◆ Work request
According to the message on WPS disk space management, what is the name given to processes that compute data while they are encoding the output?

◆ Provided passage
On Thu, Oct 16, 2014 at 11:42 PM, Brad Hards <bradh@anonymised.com> wrote:
> The disk space management problem cannot be solved, the results need to
> stay available for a while, the spec does not say that the first time you
> request
> them they will be deleted. And some processes do compute data while they
> are encoding the output (known as streaming processes, they do return
> feature collections that are computing the results as you pull them, or
> grid coverages
> that are backed by JAI operations that compute tiles as you request
them),
> we cannot keep
> the database connections open until the client asks for the results
either.
> Also, WPS clients can do something crazy like sending over a 2GB request
> with the input data embedded into it, and then ask for ancestry in the
> response,
> which requires repeating the whole request in the response, so the
request
> needs to be stored on disk somewhere.
OK. My question is whether it needs to be on *shared* disk?
No, it does not need to, but it's a valid solution.
One of the mandates of a GSIP is that whatever is presented can be worked on
fully by the party that's presenting it, without requiring help from the
outside, and
without leaving the code in a half done state, this requires scope control,
e.g.,
the proposal either stays within the available resources to implement it,
or it's
not done at all.

◆ Collected material
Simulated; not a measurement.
{"formula": "La7RhPt4", "space_group": "Cm", "property": "electric field gradients and quadrupole couplings", "method": {"name": "r²SCAN", "program": "our DFT code", "known_error": "In our tests on 74 crystals, 83 quadrupole couplings of various elements lay typically 10% from the measured ones, and within 25% four times in five, though small ones can be far off."}, "notes": ["The gradients are for atoms at rest. Vzz is the tensor's principal value of largest size. A coupling is the size of eQVzz/h, for the isotope's tabulated quadrupole moment Q (Stone, IAEA, INDC(NDS)-0833, 2021). A site's number counts its element's sites in the structure's order. The gradients are calculated with harder PAW data than usual, which can change the gradients at elements other than Pt by about a tenth.", "Spin–orbit coupling is left out, which can move the gradients at and beside Pt. In our tests it moved some heavy elements' by next to nothing, and Bi's in Bi₂Se₃ by over half."], "caution": "Some of these results are doubtful; see the notes after them.", "values": {"sites": {"La1": {"Vzz_1e21_V_per_m2": 5.38, "asymmetry": 0.03, "isotope": "139La", "quadrupole_coupling_size_MHz": 26.8, "highest_NQR_line_MHz": 5.74}, "La2": {"Vzz_1e21_V_per_m2": 6.62, "asymmetry": 0.26, "isotope": "139La", "quadrupole_coupling_size_MHz": 33.0, "highest_NQR_line_MHz": 7.02}, "La3": {"Vzz_1e21_V_per_m2": 7.18, "asymmetry": 0.09, "isotope": "139La", "quadrupole_coupling_size_MHz": 35.7, "highest_NQR_line_MHz": 7.65}, "La4": {"Vzz_1e21_V_per_m2": 6.21, "asymmetry": 0.19, "isotope": "139La", "quadrupole_coupling_size_MHz": 30.9, "highest_NQR_line_MHz": 6.6}, "La5": {"Vzz_1e21_V_per_m2": 7.65, "asymmetry": 0.17, "isotope": "139La", "quadrupole_coupling_size_MHz": 38.1, "highest_NQR_line_MHz": 8.14}, "La6": {"Vzz_1e21_V_per_m2": -5.4, "asymmetry": 0.29, "isotope": "139La", "quadrupole_coupling_size_MHz": 26.9, "highest_NQR_line_MHz": 5.72}, "La7": {"Vzz_1e21_V_per_m2": -3.32, "asymmetry": 0.35, "isotope": "139La", "quadrupole_coupling_size_MHz": 16.6, "highest_NQR_line_MHz": 3.5}, "Rh": {"Vzz_1e21_V_per_m2": -0.7, "asymmetry": 0.76}}}, "structure": {"cell": {"a": 13.914, "b": 4.128, "c": 12.679, "beta": 105.02}, "sites": [["La", "2a", 0, 0, 0], ["La", "2a", 0.0764, 0, 0.3071], ["La", "2a", 0.2328, 0, 0.8637], ["La", "2a", 0.3879, 0, 0.4117], ["La", "2a", 0.477, 0, 0.7234], ["La", "2a", 0.6914, 0, 0.577], ["La", "2a", 0.7731, 0, 0.1409], ["Rh", "2a", 0.621, 0, 0.9343], ["Pt", "2a", 0.0366, 0, 0.5428], ["Pt", "2a", 0.4292, 0, 0.1754], ["Pt", "2a", 0.7323, 0, 0.3596], ["Pt", "2a", 0.8506, 0, 0.7865]], "relaxed_in": "r²SCAN", "starting_structure": "a calculated one from the Alexandria database"}, "ground_state": {"method": "r²SCAN", "program": "our DFT code", "energy_above_hull_meV_per_atom": 15, "magnetic_order": "none"}, "notes_on_the_results": {"notes": ["By Löwdin's projections, Pt1's d orbitals hold 9.00 electrons, and dxy + dx²−y² − (dxz + dyz)/2 − dz² is −0.02, with z along the axis of Vzz; Pt2's d orbitals hold 9.01 electrons, and dxy + dx²−y² − (dxz + dyz)/2 − dz² is −0.02, with z along the axis of Vzz; Pt3's d orbitals hold 8.97 electrons, and dxy + dx²−y² − (dxz + dyz)/2 − dz² is +0.03, with z along the axis of Vzz. These counts move charge from anions to cations, so they compare only between sites with like neighbours, and to about 0.03 electron. A positive imbalance makes Vzz more positive, but uneven p orbitals, which aren't counted, often outweigh it.", "The gradient at Pt1, Pt2, Pt3 and Pt4 is what is left of large parts that cancel. In our repeats of gradients over 0.3 × 10²¹ V/m² that passed our other checks, our DFT code's and VASP's sizes differed by over a quarter at 3 of 36 sites of Pd and 12 of 55 of Pt.", "At La1, La2, La3, La4, La5, La6, La7 and Rh, a coarser mesh of k-points may change the gradient by up to a quarter, or by 0.04 × 10²¹ V/m² where it is small."]}, "run_times": {"this_property": ["Our DFT code, r²SCAN single point with electric field gradients, 2 runs (12 atoms, 800 eV cutoff): 1.8 min (288 k-points) and 4.2 min (576 k-points) on 16 vCPUs (AMD EPYC).", "Our DFT code, r²SCAN single point (12 atoms, 288 k-points): 45 s on 16 vCPUs (AMD EPYC).", "Together these used 1.8 vCPU-hours."]}}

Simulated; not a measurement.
{"formula": "Ca2MgAg4Al3", "space_group": "P-4m2", "property": "relaxed structure and formation energy", "method": {"name": "r²SCAN", "program": "dft", "known_error": "On alloys and other crystals with few anions or none in our tests, it missed measured formation enthalpies by 0.05 eV per atom and volumes by 1.5% on average. Its competing phases and elements may have used any of our builds. Put on one zero, their energies agreed within 0.13 meV per atom in nine of ten, but about one magnetic run in fifty ended in another state."}, "notes": ["The hull is built from a list of measured and predicted phases of these elements, in the same method. Most of those were relaxed by a learned potential and then loosely by DFT, which in a few left the potential's cell as it was.", "In our tests the cohesive energies of 22 transition metals missed by 0.4 eV per atom on average, and a compound carries its elements' errors in proportion.", "The states at the Fermi level are averaged over about 0.1 eV.", "A label such as Ag1 counts that element's sites, in the structure's order.", "The formation energy is relative to fcc Ca, hcp Mg, fcc Ag and fcc Al.", "Our list of phases has no other structure of this formula, so none was compared."], "structure": {"cell": {"a": 4.41, "c": 10.982}, "sites": [["Ca", "2g", 0, 0.5, 0.2604], ["Mg", "1a", 0, 0, 0], ["Ag", "1c", 0.5, 0.5, 0.5], ["Ag", "1d", 0, 0, 0.5], ["Ag", "2g", 0, 0.5, 0.8577], ["Al", "1b", 0.5, 0.5, 0], ["Al", "2g", 0, 0.5, 0.6262]], "relaxed_in": "r²SCAN", "before_relaxation": {"source": "a calculated one from the Alexandria database", "space_group": "P-4m2", "cell": {"a": 4.281, "c": 11.814}, "sites": [["Ca", "2g", 0, 0.5, 0.2564], ["Mg", "1a", 0, 0, 0], ["Ag", "1c", 0.5, 0.5, 0.5], ["Ag", "1d", 0, 0, 0.5], ["Ag", "2g", 0, 0.5, 0.853], ["Al", "1b", 0.5, 0.5, 0], ["Al", "2g", 0, 0.5, 0.6339]]}}, "values": {"formation_energy_eV_per_atom": -0.232, "energy_above_hull_meV_per_atom": 63, "cohesive_energy_eV_per_atom": 3.05, "band_gap_eV": 0.0, "states_at_fermi_level_per_eV_per_atom": 0.47, "unenhanced_sommerfeld_coefficient_mJ_per_K2_per_mol_of_atoms": 1.11, "density_g_per_cm3": 4.8, "volume_Å3_per_atom": 21.36, "magnetic_order": "none", "dimensions_of_bonding": 3, "is_polar": false, "nearest_neighbours_Å": {"Ag–Al": 2.54, "Mg–Ag": 2.7, "Ca–Al": 3.36}, "neighbours": {"Ca": "6 Al (4 at 3.36 and 2 at 3.61 Å), 8 Ag (4 at 3.38 and 4 at 3.43 Å) and 2 Mg at 3.61 Å", "Mg": "4 Ag at 2.70 Å, 4 Al at 3.12 Å and 4 Ca at 3.61 Å [distorted cuboctahedron]", "Ag1 and Ag2": "4 Al at 2.60 Å, 4 Ag at 3.12 Å and 4 Ca at 3.43 Å [distorted cuboctahedron]", "Ag3": "3 Al (1 at 2.54 and 2 at 2.70 Å), 2 Mg at 2.70 Å and 4 Ca at 3.38 Å", "Al1": "4 Ag at 2.70 Å, 4 Mg at 3.12 Å and 4 Ca at 3.61 Å [distorted cuboctahedron]", "Al2": "5 Ag (1 at 2.54 and 4 at 2.60 Å) and 4 Ca at 3.36 Å"}, "lowest_mixture_of_other_formulas": [{"formula": "CaAg2Al3", "space_group": "P6/mmm", "share_of_atoms": 0.4, "formation_energy_eV_per_atom": -0.302, "structure_is_from": "Alexandria"}, {"formula": "Ca2Ag3Al", "space_group": "P6_3/mmc", "share_of_atoms": 0.3, "formation_energy_eV_per_atom": -0.317, "structure_is_from": "Alexandria"}, {"formula": "MgAg", "space_group": "Pm-3m", "share_of_atoms": 0.2, "formation_energy_eV_per_atom": -0.211, "structure_is_from": "the Materials Project"}, {"formula": "Ca2AgAl3", "space_group": "P6_3/mmc", "share_of_atoms": 0.1, "formation_energy_eV_per_atom": -0.367, "structure_is_from": "Alexandria"}], "energy_above_that_mixture_meV_per_atom": 63}, "notes_on_the_results": {"notes": ["DFT reaches this structure both by itself and after a learned potential has taken the relaxation's first steps. No distortion of lower symmetry was looked for, except any that an order of spins or orbitals brings, so the crystal may be unstable against one.", "No lower state came from starting with parallel spins."]}, "run_times": {"relaxation_and_ground_state": ["The learned potential PET-MAD, first guess at the structure, which DFT may not use (10 atoms): 10 s on 4 vCPUs (AMD EPYC).", "r²SCAN single point, 6 runs (10 atoms): from 10 s (144 k-points, light settings) to 18 s (384 k-points) on 4 vCPUs (AMD EPYC), summing to 82 s.", "r²SCAN relaxation (10 atoms, 196 k-points, 4 steps): 8 s on 16 vCPUs (AMD EPYC).", "r²SCAN relaxation, 2 runs (10 atoms): 9 s (72 k-points, 3 steps) and 16 s (100 k-points, 7 steps) on 4 vCPUs (AMD EPYC).", "r²SCAN single point with band energies (10 atoms, 200 k-points, bands at 121 k-points): 14 s on 16 vCPUs (AMD EPYC).", "Together these used 14 vCPU-minutes."]}}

◆ Finished task
Streaming processes.